WHAT THE TASK ASKS -
List the full names of all the individual people mentioned in the article below on the nhow Marseille hotel, giving each name once.

Teresa Sapey + Partners

A color pop-art, matter-based restyle
By Editorial Staff -

“Color is matter”. This famous phrase of Teresa Sapey encapsulates the concept of her design for the interiors of the nhow Marseille hotel, in which a rainbow of bright colors creates an eclectic and ironic atmosphere. Completely renovated in 2018, this four-star hotel is located between the sea and the Corniche, the scenic road that runs along the coast. With 150 rooms including the nhow Penthouse suite, the two-story hotel benefits from sea views.

After earning an architecture degree in Turin and a degree in design from Paris, Teresa Sapey founded her studio in 1990 in Madrid. Working with Marseille architects Claire Fatosme and Christian Lefèvre, she has reinvented the existing building by imbuing it with a unique, innovative personality that reflects the identity of Marseille itself.

Fatosme and Lefèvre were especially involved in the renovation of the lobby, the glass belvedere on the second floor and the Sky Bar, where the star feature is a lamp made out of 4,000 steel sardines designed by English artist Frances Bromley. Located on the third floor, this space was designed to host any type of event, day or evening. Enlivened by images that reproduce graffiti from the city’s streets, the spa, rooms and corridors are also the two Marseille-based architects’ work.

Teresa Sapey + Partners designed the common areas on the ground floor, including the Cactus Bar, the Tunnel Bar, the restaurant, the terrace, and the hotel’s meeting and event spaces. The designer has played with colors in these environments, seeking out never-ending references to land and water, the city and the beach. Sapey says that she was inspired by the duality of Marseilles, a city that is so full of energy and contradictions at the same time.

MATERIAL SUPPLIED -

Relaxed structures from a DFT study of these cases:
- an In vacancy with added H near the interface of amorphous Al2O3 on amorphous In3GaZn2O8
- an In vacancy near the interface of amorphous Al2O3 on amorphous In3GaZn2O8

They can include metastable forms and reference structures, such as a clean host or a free molecule. Learned potentials proposed many of the starting structures, and made any amorphous part.

A periodic cell (Al52Ga10In29O158Zn20, charge +1), relaxed in r2SCAN:
269
Lattice="11 0 0 0 11 0 0 0 26.1985" pbc="T T T"
O 7.532 9.493 0.247
O 0.319 10.081 0.21
In 8.231 3.542 0.391
O 5.526 7.162 0.613
In 2.539 3.76 0.665
Zn 6.956 0.266 0.833
Zn 3.581 0.37 0.782
O 9.207 5.207 1.005
Ga 5.711 5.276 1.063
In 3.456 7.476 1.121
In 9.396 9.143 1.067
O 5.952 3.214 1.168
O 1.31 7.752 1.165
O 3.835 5.234 1.442
In 0.078 6.046 1.405
Zn 0.035 2.409 1.647
O 9.161 2.265 1.705
O 3.26 9.705 1.747
O 3.272 2.057 1.934
Zn 1.324 9.751 1.966
O 1.017 3.979 2.28
O 5.85 0.16 2.433
O 9.446 7.515 2.376
O 8.836 10.57 2.54
O 0.851 0.792 2.603
Zn 8.447 5.767 2.708
In 5.305 2.158 2.825
O 6.515 5.655 2.766
O 3.935 7.295 3.178
Zn 4.093 5.22 3.446
Ga 2.323 1.557 3.5
Zn 8.847 2.783 3.512
Ga 10.277 0.095 3.557
O 0.572 6.521 3.6
O 0.222 9.451 3.623
In 4.263 9.497 3.578
O 7.145 2.031 3.965
O 9.427 4.547 4.021
Ga 10.209 7.75 4.073
In 7.243 10.754 4.123
O 6.138 8.981 4.225
O 3.602 0.441 4.287
O 4.698 3.569 4.251
In 0.637 4.453 4.327
Zn 2.308 7.144 4.304
In 6.383 6.933 4.543
O 10.065 1.59 4.582
O 2.622 5.304 4.843
O 1.768 2.599 4.922
O 8.531 7.16 4.953
O 2.882 8.788 5.194
Zn 1.124 9.546 5.389
O 8.938 10.237 5.425
In 6.312 2.95 5.66
O 6.839 5.072 5.757
O 10.84 8.11 5.875
O 6.415 0.546 6.02
Zn 4.352 0.536 6.07
In 8.956 5.064 6.05
O 4.976 6.933 6.106
In 3.16 3.901 6.203
O 0.102 4.88 6.33
In 9.159 1.091 6.404
Zn 1.133 1.649 6.558
O 4.543 2.394 6.666
In 8.889 8.461 6.716
O 8.129 3.016 6.774
O 1.113 10.718 6.879
Zn 0.383 6.613 7.083
In 3.836 8.303 7.073
Zn 5.76 5.64 7.291
O 10.543 2.071 7.566
O 9.353 6.499 7.64
O 4.312 10.311 7.616
O 7.141 8.777 7.714
O 2.144 2.835 7.773
O 1.752 7.835 7.89
In 6.442 10.778 8.018
O 4.177 4.738 8.074
O 8.436 0.476 8.338
Ga 0.969 9.552 8.265
In 4.07 2.631 8.751
In 8.055 2.561 8.829
O 10.214 9.259 8.857
O 6.084 1.824 8.963
In 0.441 3.116 9.091
O 6.586 5.812 9.051
O 4.369 7.919 9.14
Zn 8.613 5.655 9.209
In 6.575 7.965 9.552
O 9.406 3.933 9.696
Zn 2.24 7.564 9.851
O 1.889 9.731 9.88
In 4.052 10.024 9.923
O 3.498 1.072 10.027
In 9.428 0.052 10.131
In 4.614 5.521 10.075
O 6.159 10.003 10.094
O 10.959 1.408 10.361
O 1.884 3.799 10.412
O 8.525 7.266 10.391
Ga 10.164 8.103 10.355
Zn 1.686 0.624 10.615
O 0.474 6.913 10.606
O 4.69 3.465 10.727
O 8.075 1.634 10.87
Zn 6.021 1.826 10.937
O 3.092 6.436 11.11
O 6.042 6.751 11.428
O 9.951 9.571 11.55
Ga 3.101 2.952 11.647
In 1.433 5.386 11.847
In 9.318 2.945 11.862
Zn 8.003 6.389 12.069
O 3.765 9.781 12.106
O 2.193 1.467 12.329
O 5.344 7.684 12.28
O 10.911 4.024 12.46
O 8.053 4.572 12.563
O 5.429 1.414 12.707
O 2.976 4.258 12.931
Zn 5.204 10.555 13.017
O 10.072 1.421 13.289
O 8.476 7.809 13.344
Ga 9.846 9.087 13.317
In 2.303 9.53 13.428
Ga 0.897 1.534 13.594
O 5.26 7.097 13.573
O 0.575 8.391 13.719
Zn 4.306 5.233 13.786
O 0.913 5.747 14.043
Ga 5.917 2.289 14.213
O 5.811 4.112 14.248
Al 0.005 4.278 14.188
Al 7.656 4.328 14.269
O 7.751 2.513 14.476
O 1.347 10.985 14.519
In 6.914 8.186 14.619
O 6.204 10.172 14.593
O 0.919 2.913 14.792
O 9.44 10.012 14.85
O 9.449 4.593 15.006
Al 0.694 7.148 14.996
In 9.18 1.142 15.201
O 7.316 5.849 15.375
O 3.006 9.188 15.45
O 5.248 1.556 15.822
O 4.016 5.828 15.813
O 10.143 7.31 15.845
Al 8.983 5.989 16.046
O 5.527 7.665 16.129
O 1.91 6.902 16.219
Al 3.619 7.63 16.154
Al 1.843 10.465 16.192
Al 6.109 10.998 16.18
Al 9.699 9.02 16.314
O 2.964 3.496 16.408
Al 5.741 5.814 16.413
Al 1.257 2.642 16.56
Al 2.375 5.16 16.635
O 8.021 8.49 16.61
O 7.764 0.401 16.703
O 10.38 2.049 16.724
O 2.056 1.086 16.824
Al 4.51 2.833 16.916
O 0.298 9.684 16.884
O 0.593 4.337 17.033
O 5.721 4.156 17.191
Al 9.773 3.562 17.433
O 5.452 9.863 17.383
Al 6.536 8.285 17.549
O 8.87 5.135 17.569
O 8.019 2.863 17.842
O 6.606 6.374 18
O 3.797 7.782 17.966
Al 7.233 4.429 18.148
O 2.594 10.198 18.102
Al 7.883 1.187 18.303
O 4.231 1.958 18.403
O 2.52 5.333 18.411
Al 4.105 9.439 18.439
Al 0.808 9.614 18.628
Al 2.536 1.102 18.662
O 1.42 2.568 18.722
Al 2.645 6.952 19.021
Al 1.09 4.384 19.058
O 6.475 0.571 19.186
O 10.197 3.487 19.205
O 1.288 8.018 19.181
O 10.109 9.102 19.229
O 9.321 0.851 19.309
O 6.793 8.549 19.282
O 0.016 5.767 19.445
O 0.818 0.203 19.501
Al 10.88 1.832 19.492
Al 7.18 6.798 19.724
O 7.477 4.742 19.896
Al 10.627 7.454 19.918
Al 5.069 1.538 19.953
Al 9.415 5.044 19.972
O 8.894 6.819 20.044
O 4.514 9.371 20.187
Al 6.363 10.004 20.346
Al 9.439 10.346 20.255
O 3.341 0.861 20.354
O 3.393 6.789 20.592
O 1.816 4.311 20.88
O 5.892 6.399 20.892
O 5.873 2.846 20.957
O 7.955 10.23 21.106
O 0.437 1.898 21.226
Al 6.091 4.643 21.344
Al 0.942 0.19 21.436
O 5.538 0.386 21.402
Al 4.799 7.768 21.359
O 2.062 9.833 21.541
Al 3.771 10.504 21.508
O 9.811 4.647 21.646
O 0.12 7.445 21.629
Al 2.902 5.491 21.67
O 10.405 10.398 21.706
O 6.15 8.803 21.991
Al 1.331 3.099 22.076
O 4.324 4.575 22.221
Al 6.466 1.704 22.311
Al 1.671 8.166 22.405
Al 0.072 5.771 22.544
O 3.586 8.296 22.61
O 8.13 2.297 22.691
Al 7.531 9.59 22.698
O 7.146 4.861 22.838
O 1.845 6.307 22.82
O 2.725 2.409 22.99
Al 8.778 4.092 22.981
O 0.608 4.043 23.332
O 3.948 10.928 23.311
O 0.973 0.426 23.416
Al 10.434 10.022 23.422
Al 4.094 3.399 23.528
O 8.962 8.915 23.485
O 6.995 0.099 23.591
O 5.545 2.398 23.695
O 9.782 5.896 23.784
Al 2.603 0.863 23.883
O 0.72 8.822 23.865
O 4.968 6.455 24.045
Al 6.508 5.773 24.242
Al 4.102 7.916 24.236
Al 8.492 1.501 24.267
Al 9.208 7.39 24.435
Al 5.374 10.816 24.378
O 9.796 0.333 24.564
O 9.306 3.363 24.601
O 5.342 9.108 24.834
O 7.508 7.128 24.85
Al 0.037 3.85 24.97
O 3.958 3.395 25.308
Al 0.485 0.618 25.374
O 2.775 8.048 25.361
O 2.304 0.622 25.559
Al 5.643 2.6 25.61
O 6.539 4.611 25.578
Al 0.983 8.419 25.633
O 7.419 1.8 25.664
O 5.146 0.783 25.848
O 10.233 7.776 25.806
Al 6.508 8.224 25.844
O 0.416 2.336 25.875
O 0.985 4.96 25.968

A periodic cell (Al52Ga10In29O158Zn20, net moment 1 μB), relaxed in r2SCAN:
269
Lattice="11 0 0 0 11 0 0 0 26.1985" pbc="T T T"
O 0.36 10.136 0.202
In 8.295 3.515 0.305
O 7.521 9.458 0.252
In 2.529 3.758 0.622
O 5.571 7.117 0.628
Zn 6.903 0.216 0.844
Zn 3.561 0.389 0.781
O 9.246 5.192 0.996
Ga 5.724 5.227 1.068
In 3.491 7.468 1.108
In 9.398 9.177 1.087
O 5.942 3.183 1.166
O 1.344 7.786 1.181
O 3.843 5.218 1.437
In 0.098 6.081 1.413
Zn 0.031 2.464 1.593
O 9.158 2.275 1.7
O 3.275 9.718 1.74
O 3.276 2.073 1.937
Zn 1.334 9.772 1.957
O 1.028 3.994 2.288
O 9.43 7.526 2.391
O 5.835 0.152 2.465
O 8.824 10.59 2.547
O 0.846 0.829 2.578
Zn 8.448 5.76 2.674
In 5.3 2.161 2.834
O 6.521 5.624 2.787
O 3.942 7.3 3.175
Zn 4.076 5.216 3.431
Ga 10.289 0.14 3.517
Ga 2.311 1.585 3.49
Zn 8.831 2.802 3.496
O 0.57 6.544 3.606
O 0.212 9.481 3.62
In 4.268 9.512 3.574
O 7.139 2.039 3.974
O 9.416 4.559 4.025
Ga 10.195 7.763 4.082
In 7.241 10.756 4.143
O 6.139 8.977 4.223
O 3.569 0.447 4.291
O 4.692 3.577 4.261
Ta -1.501 -4.487 -2.63
N -7.811 -10.585 -2.196
N -7.875 -13.553 -1.915
N -4.729 -8.14 -1.865
N -1.614 -8.112 -1.861
N -4.681 -2.688 -1.852
N -4.731 -13.542 -1.834
N -3.205 -10.887 -1.831
N -8.975 -10.793 -1.807
N -6.615 -10.813 -1.789
N -7.783 -7.904 -1.78
N -3.102 -5.492 -1.817
N -6.316 -5.397 -1.803
N -1.529 -2.655 -1.831
Cu -3.132 -16.28 -0.005
Cu -4.8 -13.638 0.012
Cu -3.094 -10.771 0.009
Cu -1.65 -8.282 -0.034
Cu -4.673 -8.154 -0.024
Cu -7.918 -8.025 0.032
Cu -6.24 -5.502 0.036
Cu -3.189 -5.352 0.027
Cu -1.558 -2.74 0.009
Cu -6.359 -10.97 0.076
N -4.709 -8.121 1.825
N -3.125 -10.87 1.878
N -7.804 -8.115 1.871
N -3.237 -5.443 1.869
Ta -3.093 -8.943 2.582
Ta -4.67 -6.293 3.143
N -3.104 -7.35 3.957

N in place of one Ta atom (Cu18N37Ta17, charge -3, atomic moments summing to 0.8 μB), loosely relaxed in r2SCAN:
72
Lattice="-3.1393 -7.2499 5.7961 -7.8482 -0.9062 -5.7961 0 -9.0623 -5.7961" pbc="T T T"
N -7.786 -10.022 -9.791
Ta -7.899 -8.256 -8.93
Ta -6.282 -10.845 -8.515
N -9.47 -14.466 -7.679
N -6.342 -9.051 -7.684
N -7.835 -11.79 -7.574
N -3.196 -9.023 -7.639
N -7.884 -6.411 -7.597
Cu -6.177 -3.646 -5.88
Cu -9.447 -14.626 -5.841
Cu -4.7 -11.763 -5.779
Cu -6.235 -9.179 -5.839
Cu -3.146 -9.12 -5.794
Cu -7.91 -6.235 -5.77
Cu -4.791 -6.207 -5.83
Cu -8 -11.392 -5.732
N -9.583 -8.867 -4.091
N -9.443 -14.472 -4
N -6.258 -14.491 -3.976
N -1.567 -11.744 -3.959
N -3.054 -9.058 -3.954
N -6.134 -8.909 -4.039
N -4.645 -6.339 -4.003
N -1.579 -6.286 -3.952
N -6.324 -3.619 -4.004
N -4.824 -11.799 -3.932
N -7.965 -11.684 -3.886
N -7.849 -6.33 -3.938
N -3.099 -3.599 -3.895
Ta -7.784 -15.404 -3.151
Ta -4.741 -4.531 -3.178
Ta -3.119 -12.694 -3.103
Ta -4.766 -9.941 -3.08
Ta -3.176 -7.254 -2.902
Ta -9.488 -12.848 -2.753
Ta -9.393 -7.368 -2.804
Ta -6.354 -7.377 -2.836
Ta -7.811 -4.616 -2.809
Ta -1.63 -10.02 -2.721
Ta -1.598 -4.538 -2.696
Ta -3.124 -1.81 -2.707
Ta -6.356 -12.46 -2.556
N -8.112 -11.164 -2.6
N -9.339 -10.834 -1.979
N -1.522 -8.132 -1.895
N -6.23 -5.387 -1.873
N -7.871 -13.727 -1.847
N -4.719 -13.585 -1.826
N -3.066 -10.956 -1.836
N -4.675 -8.126 -1.849
N -7.858 -7.983 -1.759
N -3.173 -5.454 -1.84
N -4.711 -2.763 -1.827
N -1.505 -2.687 -1.838
N -5.789 -10.834 -1.667
Cu -1.659 -8.286 -0.072
Cu -3.188 -16.276 -0.041
Cu -4.628 -13.646 0.013
Cu -3.065 -10.818 0.008
Cu -4.691 -8.15 -0.002
Cu -6.317 -5.502 -0.025
Cu -3.109 -5.309 -0.004
Cu -1.561 -2.781 0
Cu -6.218 -10.935 0.075
Cu -7.844 -8 0.053
N -4.81 -8.167 1.833
N -3.224 -5.436 1.829
N -3.139 -10.952 1.857
N -7.84 -8.216 1.875
Ta -3.128 -9.03 2.517
Ta -4.72 -6.263 2.979
N -3.168 -7.317 3.91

ANSWER SPACE -
Teresa Sapey
Claire Fatosme
Christian Lefèvre
Frances Bromley